RECETOX/recetox-aplcms

Irreproducible results on another machine

xtrojak opened this issue · 12 comments

It seems like both hybrid and unsupervised functions are deterministic but machine specific - the same machine produces consistent results, but they are different compared to another machine. After doing some digging I conclude that this has nothing to do with the number of cores used.

Therefore the current tests are failing.

It might be related to operating system.

@martenson Both @xtrojak and I use Ubuntu 20.04 operating based systems (Linux Mint 20 / Ubuntu 20.04 WSL) and the tests pass (the expected outputs were created on the Mint 20 based machine), on abiff (Debian 10) they fail and the results are different (5 detected features +-, so not only numerical or ordering differences).

Any ideas why the OS (I assume) has an influence? They all run in conda.

We suspected that it is caused by stochastic behavior of randomForest function used in eic.pred.R file. We should try to get rid of randomness by setting the same seed.

We suspected that it is caused by stochastic behavior of randomForest function used in eic.pred.R file. We should try to get rid of randomness by setting the same seed.

This is not the case, the randomness is actually used in semi.sup.learn function which is never called in hybrid and unsupervised functions. Just to be sure we tried to set the seed using

set.seed(10, kind = "Mersenne-Twister", normal.kind = "Inversion", sample.kind = "Rejection")

but it had no effect on the result.

This line calls some sampling function in the rt alignment stage, which is the one having visible differences:

if(length(this.d)>100) this.d<-sample(this.d,100)

This line calls some sampling function in the rt alignment stage, which is the one having visible differences:

if(length(this.d)>100) this.d<-sample(this.d,100)

This is another dead end, the sample function this is used in adjust.time and recover.weaker, but neither of them is actually used to compute recovered_feature_sample_table which is being compared in the tests (they are used to compute extracted_features and corrected_features).

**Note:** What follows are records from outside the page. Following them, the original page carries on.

Relaxed surfaces of WTa7Si16 (P222)

Miller indices refer to the conventional cell with roughly a = 8.2 Å, b = 4.8 Å, c = 8.7 Å. A slab's termination, or an adsorbate's site, needn't be the most stable one. Unless it was free, the lattice is the bulk crystal's, which may come from another functional.

A (101) slab (32 Si, 14 Ta and 2 W atoms), relaxed in RPBE with the first 32 atoms held:
48
Lattice="4.7923 0 0 0 12.2111 0 0 0 25.917" pbc="T T F"
Si 0.019 2.301 6.258
Si 1.17 5.367 6.274
Si 0.017 8.399 6.292
Si 1.192 11.462 6.274
Ta 3.599 0.148 7.223
Ta 2.397 3.203 7.224
Ta 3.591 6.249 7.236
Ta 2.392 9.287 7.238
Si 1.192 1.039 7.977
Si 0.008 4.077 7.972
Si 1.182 7.127 8.007
Si 0.008 10.196 7.982
Si 3.598 2.216 9.272
Si 2.396 5.259 9.263
Si 3.608 8.301 9.275
Si 2.396 11.367 9.266
Ta 0 0.067 10.188
Ta 1.208 3.125 10.188
W 0 6.173 10.188
Ta 1.208 9.221 10.187
Si 2.396 0.978 11.109
Si 3.608 4.045 11.1
Si 2.396 7.087 11.112
Si 3.598 10.13 11.103
Si 0 2.185 12.328
Si 1.185 5.237 12.305
Si 0 8.286 12.324
Si 1.195 11.339 12.325
Ta 3.584 0.034 13.245
Ta 2.396 3.086 13.24
Ta 3.584 6.139 13.235
Ta 2.396 9.192 13.24
Si 1.216 0.964 14.187
Si 4.763 4.017 14.2
Si 1.218 7.07 14.195
Si 4.768 10.127 14.197
Si 2.377 11.265 15.401
Si 3.577 2.11 15.47
Si 2.398 5.166 15.461
Si 3.587 8.218 15.458
W 4.748 12.168 16.109
Ta 1.191 2.981 16.222
Ta 4.786 6.058 16.212
Ta 1.203 9.132 16.222
Si 2.367 0.797 17.14
Si 3.606 10.056 17.143
Si 3.573 3.901 17.178
Si 2.402 6.963 17.176

A (101) slab (32 Si, 14 Ta and 2 W atoms), relaxed in RPBE with the first 32 atoms held:
48
Lattice="4.7923 0 0 0 12.2111 0 0 0 25.917" pbc="T T F"
Si 3.571 3.897 6.249
Si 2.364 0.794 6.283
Si 2.402 6.954 6.254
Si 3.605 10.044 6.283
Ta 1.188 2.977 7.203
Ta 4.787 6.05 7.216
Ta 1.2 9.123 7.204
W 4.744 12.16 7.305
Si 3.575 2.108 7.951
Si 2.399 5.16 7.966
Si 3.586 8.213 7.967
Si 2.377 11.26 8.016
Si 1.185 0.936 9.242
Si 0 3.988 9.265
Si 1.195 7.045 9.262
Si 0 10.098 9.261
Ta 3.584 0.034 10.172
Ta 2.396 3.086 10.177
Ta 3.584 6.139 10.182
Ta 2.396 9.192 10.177
Si 0 2.185 11.089
Si 1.185 5.237 11.112
Si 0 8.286 11.093
Si 1.195 11.339 11.092
Si 2.396 0.978 12.308
Si 3.608 4.045 12.317
Si 2.396 7.087 12.305
Si 3.598 10.13 12.314
Ta 0 0.067 13.229
Ta 1.208 3.125 13.229
W 0 6.173 13.229
Ta 1.208 9.221 13.23
Si 3.623 2.19 14.183
Si 2.368 5.237 14.179
Si 3.632 8.277 14.162
Si 2.375 11.345 14.185
Si 1.194 1.034 15.448
Si 0.006 4.074 15.449
Si 1.182 7.122 15.414
Si 0.007 10.19 15.439
Ta 3.601 0.14 16.201
Ta 2.396 3.197 16.2
Ta 3.589 6.242 16.185
Ta 2.392 9.279 16.18
Si 1.168 5.363 17.15
Si 0.017 8.392 17.131
Si 0.018 2.296 17.167
Si 1.193 11.453 17.151

A (101) slab with H added as an adsorbate (1 H, 64 Si, 28 Ta and 4 W atoms), relaxed in RPBE with the first 64 atoms held:
97
Lattice="9.5847 0 0 0 12.2111 0 0 0 25.917" pbc="T T F"
Si 3.571 3.897 6.249
Si 8.364 3.897 6.249
Si 2.364 0.794 6.283
Si 7.157 0.794 6.283
Si 2.402 6.954 6.254
Si 7.194 6.954 6.254
Si 3.605 10.044 6.283
Si 8.397 10.044 6.283
Ta 1.188 2.977 7.203
Ta 5.98 2.977 7.203
Ta 4.787 6.05 7.216
Ta 9.579 6.05 7.216
Ta 1.2 9.123 7.204
Ta 5.993 9.123 7.204
W 4.744 12.16 7.305
W 9.537 12.16 7.305
Si 3.575 2.108 7.951
Si 8.367 2.108 7.951
Si 2.399 5.16 7.966
Si 7.191 5.16 7.966
Si 3.586 8.213 7.967
Si 8.378 8.213 7.967
Si 2.377 11.26 8.016
Si 7.17 11.26 8.016
Si 1.185 0.936 9.242
Si 5.977 0.936 9.242
Si 0 3.988 9.265
Si 4.792 3.988 9.265
Si 1.195 7.045 9.262
Si 5.987 7.045 9.262
Si 0 10.098 9.261
Si 4.792 10.098 9.261
Ta 3.584 0.034 10.172
Ta 8.377 0.034 10.172
Ta 2.396 3.086 10.177
Ta 7.189 3.086 10.177
Ta 3.584 6.139 10.182
Ta 8.377 6.139 10.182
Ta 2.396 9.192 10.177
Ta 7.189 9.192 10.177
Si 0 2.185 11.089
Si 4.792 2.185 11.089
Si 1.185 5.237 11.112
Si 5.977 5.237 11.112
Si 0 8.286 11.093
Si 4.792 8.286 11.093
Si 1.195 11.339 11.092
Si 5.987 11.339 11.092
Si 2.396 0.978 12.308
Si 7.189 0.978 12.308
Si 3.608 4.045 12.317
Si 8.4 4.045 12.317
Si 2.396 7.087 12.305
Si 7.189 7.087 12.305
Si 3.598 10.13 12.314
Si 8.39 10.13 12.314
Ta 0 0.067 13.229
Ta 4.792 0.067 13.229
Ta 1.208 3.125 13.229
Ta 6 3.125 13.229
W 0 6.173 13.229
W 4.792 6.173 13.229
Ta 1.208 9.221 13.23
Ta 6 9.221 13.23
Si 3.626 2.191 14.181
Si 8.419 2.195 14.172
Si 2.372 5.237 14.175
Si 7.156 5.236 14.176
Si 3.634 8.276 14.157
Si 8.414 8.262 14.161
Si 7.166 11.339 14.192
Si 2.385 11.353 14.18
Si 5.998 1.026 15.446
Si 0.008 4.087 15.43
Si 4.797 4.083 15.436
Si 1.175 7.107 15.417
Si 5.966 7.116 15.418
Si 4.799 10.182 15.446
Si 9.576 10.172 15.398
Si 1.184 1.041 15.461
Ta 3.619 0.149 16.21
Ta 8.403 0.129 16.224
Ta 2.394 3.194 16.2
Ta 7.186 3.199 16.189
Ta 3.582 6.239 16.192
Ta 8.374 6.235 16.186
Ta 2.392 9.253 16.179
Ta 7.18 9.272 16.178
Si 0.012 8.373 17.126
Si 4.811 8.381 17.139
Si 1.281 11.408 17.065
Si 0.006 2.348 17.159
Si 4.823 2.315 17.159
Si 1.155 5.355 17.157
Si 5.952 5.352 17.153
Si 5.981 11.443 17.167
H 9.473 11.68 17.875

A (101) slab with H added as an adsorbate (1 H, 64 Si, 28 Ta and 4 W atoms), relaxed in RPBE with the first 64 atoms held:
97
Lattice="9.5847 0 0 0 12.2111 0 0 0 25.917" pbc="T T F"
Si 0.019 2.301 6.258
Si 4.812 2.301 6.258
Si 1.17 5.367 6.274
Si 5.962 5.367 6.274
Si 0.017 8.399 6.292
Si 4.809 8.399 6.292
Si 1.192 11.462 6.274
Si 5.984 11.462 6.274
Ta 3.599 0.148 7.223
Ta 8.392 0.148 7.223
Ta 2.397 3.203 7.224
Ta 7.189 3.203 7.224
Ta 3.591 6.249 7.236
Ta 8.383 6.249 7.236
Ta 2.392 9.287 7.238
Ta 7.184 9.287 7.238
Si 1.192 1.039 7.977
Si 5.984 1.039 7.977
Si 0.008 4.077 7.972
Si 4.8 4.077 7.972
Si 1.182 7.127 8.007
Si 5.974 7.127 8.007
Si 0.008 10.196 7.982
Si 4.8 10.196 7.982
Si 3.598 2.216 9.272
Si 8.39 2.216 9.272
Si 2.396 5.259 9.263
Si 7.189 5.259 9.263
Si 3.608 8.301 9.275
Si 8.4 8.301 9.275
Si 2.396 11.367 9.266
Si 7.189 11.367 9.266
Ta 0 0.067 10.188
Ta 4.792 0.067 10.188
Ta 1.208 3.125 10.188
Ta 6 3.125 10.188
W 0 6.173 10.188
W 4.792 6.173 10.188
Ta 1.208 9.221 10.187
Ta 6 9.221 10.187
Si 2.396 0.978 11.109
Si 7.189 0.978 11.109
Si 3.608 4.045 11.1
Si 8.4 4.045 11.1
Si 2.396 7.087 11.112
Si 7.189 7.087 11.112
Si 3.598 10.13 11.103
Si 8.39 10.13 11.103
Si 0 2.185 12.328
Si 4.792 2.185 12.328
Si 1.185 5.237 12.305
Si 5.977 5.237 12.305
Si 0 8.286 12.324
Si 4.792 8.286 12.324
Si 1.195 11.339 12.325
Si 5.987 11.339 12.325
Ta 3.584 0.034 13.245
Ta 8.377 0.034 13.245
Ta 2.396 3.086 13.24
Ta 7.189 3.086 13.24
Ta 3.584 6.139 13.235
Ta 8.377 6.139 13.235
Ta 2.396 9.192 13.24
Ta 7.189 9.192 13.24
Si 1.217 0.956 14.173
Si 6.011 0.962 14.183
Si 4.773 4.01 14.194
Si 9.555 4.024 14.205
Si 1.21 7.087 14.194
Si 6.012 7.072 14.187
Si 4.77 10.128 14.195
Si 9.556 10.129 14.196
Si 2.386 5.185 15.419
Si 2.38 11.256 15.389
Si 7.169 11.261 15.395
Si 3.567 2.105 15.478
Si 8.383 2.121 15.463
Si 7.19 5.175 15.466
Si 3.581 8.238 15.462
Si 8.373 8.229 15.461
W 4.744 12.175 16.106
W 9.541 12.172 16.102
Ta 1.199 2.996 16.242
Ta 6.001 2.974 16.229
Ta 4.788 6.088 16.209
Ta 9.576 6.067 16.208
Ta 1.195 9.138 16.224
Ta 5.989 9.137 16.229
Si 2.352 0.758 17.134
Si 7.18 0.789 17.132
Si 3.665 3.941 17.096
Si 8.363 3.91 17.192
Si 2.398 6.978 17.173
Si 7.197 6.974 17.183
Si 3.595 10.06 17.157
Si 8.393 10.061 17.151
H 2.269 3.668 17.895

A (101) slab with N added as an adsorbate (1 N, 64 Si, 28 Ta and 4 W atoms), relaxed in RPBE with the first 64 atoms held:
97
Lattice="9.5847 0 0 0 12.2111 0 0 0 25.917" pbc="T T F"
Si 3.571 3.897 6.249
Si 8.364 3.897 6.249
Si 2.364 0.794 6.283
Si 7.157 0.794 6.283
Si 2.402 6.954 6.254
Si 7.194 6.954 6.254
Si 3.605 10.044 6.283
Si 8.397 10.044 6.283
Ta 1.188 2.977 7.203
Ta 5.98 2.977 7.203
Ta 4.787 6.05 7.216
Ta 9.579 6.05 7.216
Ta 1.2 9.123 7.204
Ta 5.993 9.123 7.204
W 4.744 12.16 7.305
W 9.537 12.16 7.305
Si 3.575 2.108 7.951
Si 8.367 2.108 7.951
Si 2.399 5.16 7.966
Si 7.191 5.16 7.966
Si 3.586 8.213 7.967
Si 8.378 8.213 7.967
Si 2.377 11.26 8.016
Si 7.17 11.26 8.016
Si 1.185 0.936 9.242
Si 5.977 0.936 9.242
Si 0 3.988 9.265
Si 4.792 3.988 9.265
Si 1.195 7.045 9.262
Si 5.987 7.045 9.262
Si 0 10.098 9.261
Si 4.792 10.098 9.261
Ta 3.584 0.034 10.172
Ta 8.377 0.034 10.172
Ta 2.396 3.086 10.177
Ta 7.189 3.086 10.177
Ta 3.584 6.139 10.182
Ta 8.377 6.139 10.182
Ta 2.396 9.192 10.177
Ta 7.189 9.192 10.177
Si 0 2.185 11.089
Si 4.792 2.185 11.089
Si 1.185 5.237 11.112
Si 5.977 5.237 11.112
Si 0 8.286 11.093
Si 4.792 8.286 11.093
Si 1.195 11.339 11.092
Si 5.987 11.339 11.092
Si 2.396 0.978 12.308
Si 7.189 0.978 12.308
Si 3.608 4.045 12.317
Si 8.4 4.045 12.317
Si 2.396 7.087 12.305
Si 7.189 7.087 12.305
Si 3.598 10.13 12.314
Si 8.39 10.13 12.314
Ta 0 0.067 13.229
Ta 4.792 0.067 13.229
Ta 1.208 3.125 13.229
Ta 6 3.125 13.229
W 0 6.173 13.229
W 4.792 6.173 13.229
Ta 1.208 9.221 13.23
Ta 6 9.221 13.23
Si 3.615 2.176 14.176
Si 8.401 2.187 14.192
Si 2.352 5.255 14.165
Si 7.185 5.257 14.179
Si 3.627 8.281 14.161
Si 8.43 8.297 14.154
Si 2.381 11.344 14.197
Si 7.164 11.346 14.189
Si 4.75 4.125 15.277
Si 1.189 1.027 15.448
Si 0.028 4.093 15.399
Si 1.152 7.124 15.425
Si 5.946 7.122 15.384
Si 5.993 1.068 15.472
Si 0.001 10.165 15.463
Si 4.795 10.173 15.467
Ta 3.615 0.149 16.222
Ta 8.391 0.141 16.199
Ta 2.382 3.201 16.175
Ta 7.205 3.254 16.241
Ta 3.554 6.241 16.189
Ta 2.382 9.27 16.183
Ta 7.179 9.261 16.195
Ta 8.313 6.13 16.327
Si 0.007 2.316 17.144
Si 4.749 2.399 17.185
Si 1.189 5.359 17.165
Si 0.001 8.372 17.176
Si 4.816 8.353 17.156
Si 1.201 11.456 17.154
Si 5.999 11.46 17.153
Si 5.402 4.888 17.501
N 7.149 5.021 17.513

A (101) slab with N added as an adsorbate (1 N, 64 Si, 28 Ta and 4 W atoms), relaxed in RPBE with the first 64 atoms held:
97
Lattice="9.5847 0 0 0 12.2111 0 0 0 25.917" pbc="T T F"
Si 0.019 2.301 6.258
Si 4.812 2.301 6.258
Si 1.17 5.367 6.274
Si 5.962 5.367 6.274
Si 0.017 8.399 6.292
Si 4.809 8.399 6.292
Si 1.192 11.462 6.274
Si 5.984 11.462 6.274
Ta 3.599 0.148 7.223
Ta 8.392 0.148 7.223
Ta 2.397 3.203 7.224
Ta 7.189 3.203 7.224
Ta 3.591 6.249 7.236
Ta 8.383 6.249 7.236
Ta 2.392 9.287 7.238
Ta 7.184 9.287 7.238
Si 1.192 1.039 7.977
Si 5.984 1.039 7.977
Si 0.008 4.077 7.972
Si 4.8 4.077 7.972
Si 1.182 7.127 8.007
Si 5.974 7.127 8.007
Si 0.008 10.196 7.982
Si 4.8 10.196 7.982
Si 3.598 2.216 9.272
Si 8.39 2.216 9.272
Si 2.396 5.259 9.263
Si 7.189 5.259 9.263
Si 3.608 8.301 9.275
Si 8.4 8.301 9.275
Si 2.396 11.367 9.266
Si 7.189 11.367 9.266
Ta 0 0.067 10.188
Ta 4.792 0.067 10.188
Ta 1.208 3.125 10.188
Ta 6 3.125 10.188
W 0 6.173 10.188
W 4.792 6.173 10.188
Ta 1.208 9.221 10.187
Ta 6 9.221 10.187
Si 2.396 0.978 11.109
Si 7.189 0.978 11.109
Si 3.608 4.045 11.1
Si 8.4 4.045 11.1
Si 2.396 7.087 11.112
Si 7.189 7.087 11.112
Si 3.598 10.13 11.103
Si 8.39 10.13 11.103
Si 0 2.185 12.328
Si 4.792 2.185 12.328
Si 1.185 5.237 12.305
Si 5.977 5.237 12.305
Si 0 8.286 12.324
Si 4.792 8.286 12.324
Si 1.195 11.339 12.325
Si 5.987 11.339 12.325
Ta 3.584 0.034 13.245
Ta 8.377 0.034 13.245
Ta 2.396 3.086 13.24
Ta 7.189 3.086 13.24
Ta 3.584 6.139 13.235
Ta 8.377 6.139 13.235
Ta 2.396 9.192 13.24
Ta 7.189 9.192 13.24
Si 6.008 0.943 14.171
Si 1.21 0.958 14.186
Si 4.787 3.993 14.195
Si 9.544 4.006 14.191
Si 1.209 7.081 14.187
Si 5.996 7.07 14.2
Si 4.765 10.123 14.197
Si 9.566 10.129 14.21
Si 2.351 5.131 15.302
Si 3.553 2.106 15.428
Si 7.215 5.161 15.418
Si 2.376 11.285 15.435
Si 7.167 11.292 15.428
Si 8.342 2.11 15.487
Si 3.593 8.185 15.485
Si 8.378 8.225 15.455
W 4.751 12.188 16.125
W 9.533 12.172 16.108
Ta 1.163 2.99 16.223
Ta 9.568 6.055 16.192
Ta 1.22 9.126 16.248
Ta 5.995 9.129 16.214
Ta 4.805 5.997 16.251
Ta 5.915 3.109 16.361
Si 8.41 10.046 17.145
Si 3.627 10.052 17.148
Si 7.14 0.819 17.194
Si 2.391 0.853 17.168
Si 8.39 3.909 17.189
Si 2.351 6.864 17.216
Si 7.192 6.954 17.162
N 4.742 4.234 17.531
Si 2.992 4.394 17.541

A (101) slab (64 Si, 28 Ta and 4 W atoms), relaxed in RPBE with the first 64 atoms held:
96
Lattice="9.5847 0 0 0 12.2111 0 0 0 25.917" pbc="T T F"
Si 3.571 3.897 6.249
Si 8.364 3.897 6.249
Si 2.364 0.794 6.283
Si 7.157 0.794 6.283
Si 2.402 6.954 6.254
Si 7.194 6.954 6.254
Si 3.605 10.044 6.283
Si 8.397 10.044 6.283
Ta 1.188 2.977 7.203
Ta 5.98 2.977 7.203
Ta 4.787 6.05 7.216
Ta 9.579 6.05 7.216
Ta 1.2 9.123 7.204
Ta 5.993 9.123 7.204
W 4.744 12.16 7.305
W 9.537 12.16 7.305
Si 3.575 2.108 7.951
Si 8.367 2.108 7.951
Si 2.399 5.16 7.966
Si 7.191 5.16 7.966
Si 3.586 8.213 7.967
Si 8.378 8.213 7.967
Si 2.377 11.26 8.016
Si 7.17 11.26 8.016
Si 1.185 0.936 9.242
Si 5.977 0.936 9.242
Si 0 3.988 9.265
Si 4.792 3.988 9.265
Si 1.195 7.045 9.262
Si 5.987 7.045 9.262
Si 0 10.098 9.261
Si 4.792 10.098 9.261
Ta 3.584 0.034 10.172
Ta 8.377 0.034 10.172
Ta 2.396 3.086 10.177
Ta 7.189 3.086 10.177
Ta 3.584 6.139 10.182
Ta 8.377 6.139 10.182
Ta 2.396 9.192 10.177
Ta 7.189 9.192 10.177
Si 0 2.185 11.089
Si 4.792 2.185 11.089
Si 1.185 5.237 11.112
Si 5.977 5.237 11.112
Si 0 8.286 11.093
Si 4.792 8.286 11.093
Si 1.195 11.339 11.092
Si 5.987 11.339 11.092
Si 2.396 0.978 12.308
Si 7.189 0.978 12.308
Si 3.608 4.045 12.317
Si 8.4 4.045 12.317
Si 2.396 7.087 12.305
Si 7.189 7.087 12.305
Si 3.598 10.13 12.314
Si 8.39 10.13 12.314
Ta 0 0.067 13.229
Ta 4.792 0.067 13.229
Ta 1.208 3.125 13.229
Ta 6 3.125 13.229
W 0 6.173 13.229
W 4.792 6.173 13.229
Ta 1.208 9.221 13.23
Ta 6 9.221 13.23
Si 3.624 2.19 14.184
Si 8.416 2.189 14.184
Si 2.368 5.238 14.18
Si 7.159 5.238 14.179
Si 3.631 8.278 14.162
Si 8.424 8.277 14.163
Si 2.375 11.346 14.185
Si 7.167 11.345 14.186
Si 1.193 1.034 15.449
Si 5.985 1.034 15.45
Si 0.005 4.076 15.448
Si 4.798 4.076 15.45
Si 1.181 7.123 15.417
Si 5.973 7.123 15.417
Si 0.006 10.192 15.439
Si 4.798 10.191 15.44
Ta 3.6 0.142 16.202
Ta 8.393 0.141 16.203
Ta 2.395 3.199 16.201
Ta 7.187 3.199 16.199
Ta 3.588 6.244 16.186
Ta 8.38 6.244 16.184
Ta 2.392 9.28 16.182
Ta 7.184 9.281 16.182
Si 0.017 8.394 17.132
Si 4.811 8.394 17.133
Si 0.019 2.299 17.167
Si 4.81 2.298 17.168
Si 1.165 5.362 17.152
Si 5.957 5.364 17.151
Si 1.19 11.453 17.154
Si 5.981 11.453 17.154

Also changing seed before a test run has no influence on the test result (within single machine). From this I would conclude randomness is not the reason why results are different across multiple machines. What do you think @hechth ?

EDIT: recover.weaker is actually used to compute recovered_feature_sample_table in unsupervised, but still holds that setting seed has no effect.

It might be related to operating system.

This is confirmed, on the same OS (Ubuntu 20 based), the tests are passing (tried on 3 separate machines).

This is indeed weird, since Debian and Ubuntu are the same OS family. However we probably do not need to spend time on this now since UMSA is ubuntu and we will run the tool in a container anyways (betting on this not being caused by the kernel).

Since we get the biocontainers, do we actually know which underlying OS they will serve us? What will happen if that changes?

biocontainers use busybox as a minimalist base and I doubt that will change.

Using the latest biocontainer image (docker pull quay.io/biocontainers/mulled-v2-dceaa6ce3d797c3153f327c7fc15983c4e882d4d:6584615d53d9bbb9d333d3928bdd6074d82193ce-0) I get identical results from a run on UMSA and a run on my macos dev machine.

I'd treat that image as the canonical source of truth -- at least for now.